Zn penetration and its coupled interaction with the grain boundary during the resistance spot welding of the QP980 steel

The liquid metal embrittlement (LME) defect in the Zn-coated high-strength steels is intimately associated with the formation of Fe-Zn intermetallic compounds (IMCs). The relationship between LME crack propagation and Fe-Zn IMCs during the resistance spot welding of the galvanized QP980 steel was systematically investigated. The results showed that LME cracks were mainly generated in the center of the weld (type I crack) and the shoulders of the weld (type II crack) for the galvanized QP980 resistance spot welded joint. The longest type I crack was around 1014.8 and 95.7 mu m for type II crack.
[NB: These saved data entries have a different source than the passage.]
PrSmPt in Pnma / r²SCAN / mass per unit volume 9.92 g/cm^3 / total DOS at the Fermi energy 0.953 per eV per atom
pyrochlore holmium pyrogermanate / HSE06 (remark: 4f levels left out) / theoretical E_gap 5.26 eV
MnFeCo₂(210) slab in P4/mmm, no. 123 / r²SCAN / specific surface energy 2.66 J/m^2
Cu₂MgGeSe₄ in I4̄, no. 82 / r2SCAN+rVV10 / shear elastic modulus 25 GPa / elastic modulus (E) 66 GPa
Co₂TaSbO₆ in P2₁, no. 4 / r2SCAN+U+rVV10 / cell volume per atom 11.4 Å3/atom
CaPt₂In₇ in I4/mmm, no. 139 / r²SCAN / shear elastic modulus 33 GPa / elastic modulus (E) 86 GPa
ordered Sn₀.₂Ge₀.₈ in I4₁/a, no. 88 / r2SCAN+rVV10 / formation energy per atom 0.02 eV atom⁻¹
Ti₄C₂O(101) slab in C2/m, no. 12 / r²SCAN / specific surface energy 2.02 J/m^2
CuV₂O₆ (copper metavanadate) in Pbam, no. 55 / r2SCAN+U+rVV10 / cell volume per atom 12.5 Å3/atom
AgScHfSe₂S₂(110) slab in P4₁22, no. 91 / r²SCAN / ionization potential 5.74 eV
Ba₆AgS₅ in P3̄m1, no. 164 / PBEsol / B_0 40 GPa
Li2HoYTe4 in P3m1, (01-14) surface / r2SCAN+rVV10 / specific surface energy 0.47 J/m^2
NaMo₃O₂N₂ in P2₁/m, no. 11 / PBEsol / net spin moment 0.00 μB per atom
RbScTeS in R3̄m, no. 166 / r2SCAN+rVV10 / cell volume per atom 28.6 Å3/atom
ThZr₂(101̄1) slab in P6/mmm, no. 191 / r2SCAN+rVV10 / electron work function 3.56 eV
KSc₂₁Zr₄As₂₀Te₁₀ in C2/m, no. 12 / r²SCAN / mass per unit volume 4.80 g/cm^3 / ΔE vs. competing phases 25 meV/atom / cohesive energy (E_coh) 4.82 eV atom⁻¹ / total DOS at the Fermi energy 0.16 per eV per atom
CsNi₂₀Sn₄Te₈ in P4/mmm, no. 123 / r2SCAN+rVV10 / mass per unit volume 6.84 g/cm^3 / ΔE vs. competing phases 21 meV/atom / cohesive energy (E_coh) 4.27 eV atom⁻¹ / total DOS at the Fermi energy 0.51 per eV per atom
CaFe₂Ni₃ in P6/mmm, no. 191 / r²SCAN / shear elastic modulus 73 GPa / elastic modulus (E) 184 GPa
Mn₂GaN in P6₃/mmc, no. 194 / SCAN / largest atomic magnetic moment 2.93 Bohr magnetons / μ_0M_s 0.00 T / absolute spin polarisation at the Fermi level 0.00 % / ferromagnetic stabilization energy relative to the lowest competing magnetic order -164 meV per magnetic atom
Ca₄Ni₁₁FeO₁₆ in P1̄, no. 2, neutral vacant Ni site (VNi) / r2SCAN+U / change in net magnetic moment per vacancy 0.00 Bohr magnetons
BaGe₂O₅ (barium digermanate) in Cmce, no. 64 / HSE06 / theoretical E_g (direct) 3.96 eV / theoretical E_g^SOC 3.96 eV / mass per unit volume 6.12 g/cm^3 / ΔE vs. competing phases 59 meV/atom
ThCo₃ in P6₃/mmc, no. 194 / r²SCAN / largest atomic magnetic moment 1.18 Bohr magnetons / μ_0M_s 0.51 T / absolute spin polarisation at the Fermi level 82 % / ferromagnetic stabilization energy relative to the lowest competing magnetic order 14 meV per magnetic atom
Ta2WAu in Cmme, (001) surface / r²SCAN (remark: on (001), next to Au) / kinetic barrier to dissociative adsorption of H₂O gas with the r2SCAN meta-GGA 1.17 eV / E_a(H₂O* dissociation, r2SCAN) 1.47 eV / r²SCAN transition state energy for dissociative chemisorption of H₂O 1.17 eV / r2SCAN dissociative adsorption energy of H₂O (adjacent fragments) 0.64 eV
CaAg₅Al₇ in Imm2, no. 44 / r²SCAN / cell volume per atom 17.7 Å3/atom
Nb₄CN₂(001) slab in I4/mmm, no. 139 / PBEsol / specific surface energy 2.04 J/m^2
Li₄ZnGe₂Te₃S₄ in C2, no. 5 / derived from HSE06, and from the study of doping limits (r2SCAN+rVV10, against HSE06's band edges) / energy span from the hole-doping limit to the electron-doping limit 0.37 eV
SrHf₂ZrN₄ in P2/m, no. 10 / r²SCAN / formation energy per atom -1.68 eV atom⁻¹
Na₄Pd₂Pt₂InGa in P2/m, no. 10 / r²SCAN / formation energy per atom -0.36 eV atom⁻¹
HfTe4 in P4/mcc / r2SCAN+rVV10 / mass per unit volume 7.31 g/cm^3 / ΔE vs. competing phases 20 meV/atom / cohesive energy (E_coh) 3.92 eV atom⁻¹ / total DOS at the Fermi energy 0.20 per eV per atom
Ge7Si9 in P1 / derived from HSE06, and from the study of doping limits (r2SCAN, against HSE06's band edges) / energy span from the hole-doping limit to the electron-doping limit 3.27 eV
Ni₇Pt₄Te(001) slab in I4/mmm, no. 139, slab: large / RPBE / DFT (RPBE) adsorption energy for H* 0.02 eV
GaAl₂Sb₃ in Cc, no. 9 / r2SCAN+rVV10 / mass per unit volume 4.67 g/cm^3 / ΔE vs. competing phases 3 meV/atom / cohesive energy (E_coh) 3.36 eV atom⁻¹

Moreover, the details of the microstructure and element distribution near the LME crack were analyzed. The brittle Fe-Zn IMCs were traced at the grain boundaries to initiate the cracks. In addition, these brittle IMCs could further weaken the grain boundaries of the steel substrate and resultantly promote the formation and further propagation of LME cracks.

Automated summary

The relationship between liquid metal embrittlement (LME) defect and Fe-Zn intermetallic compounds (IMCs) in galvanized high-strength steels during resistance spot welding was systematically investigated. The results showed that LME cracks mainly occurred in the center and shoulders of the weld, and the brittle Fe-Zn IMCs played a critical role in initiating and promoting the formation of LME cracks.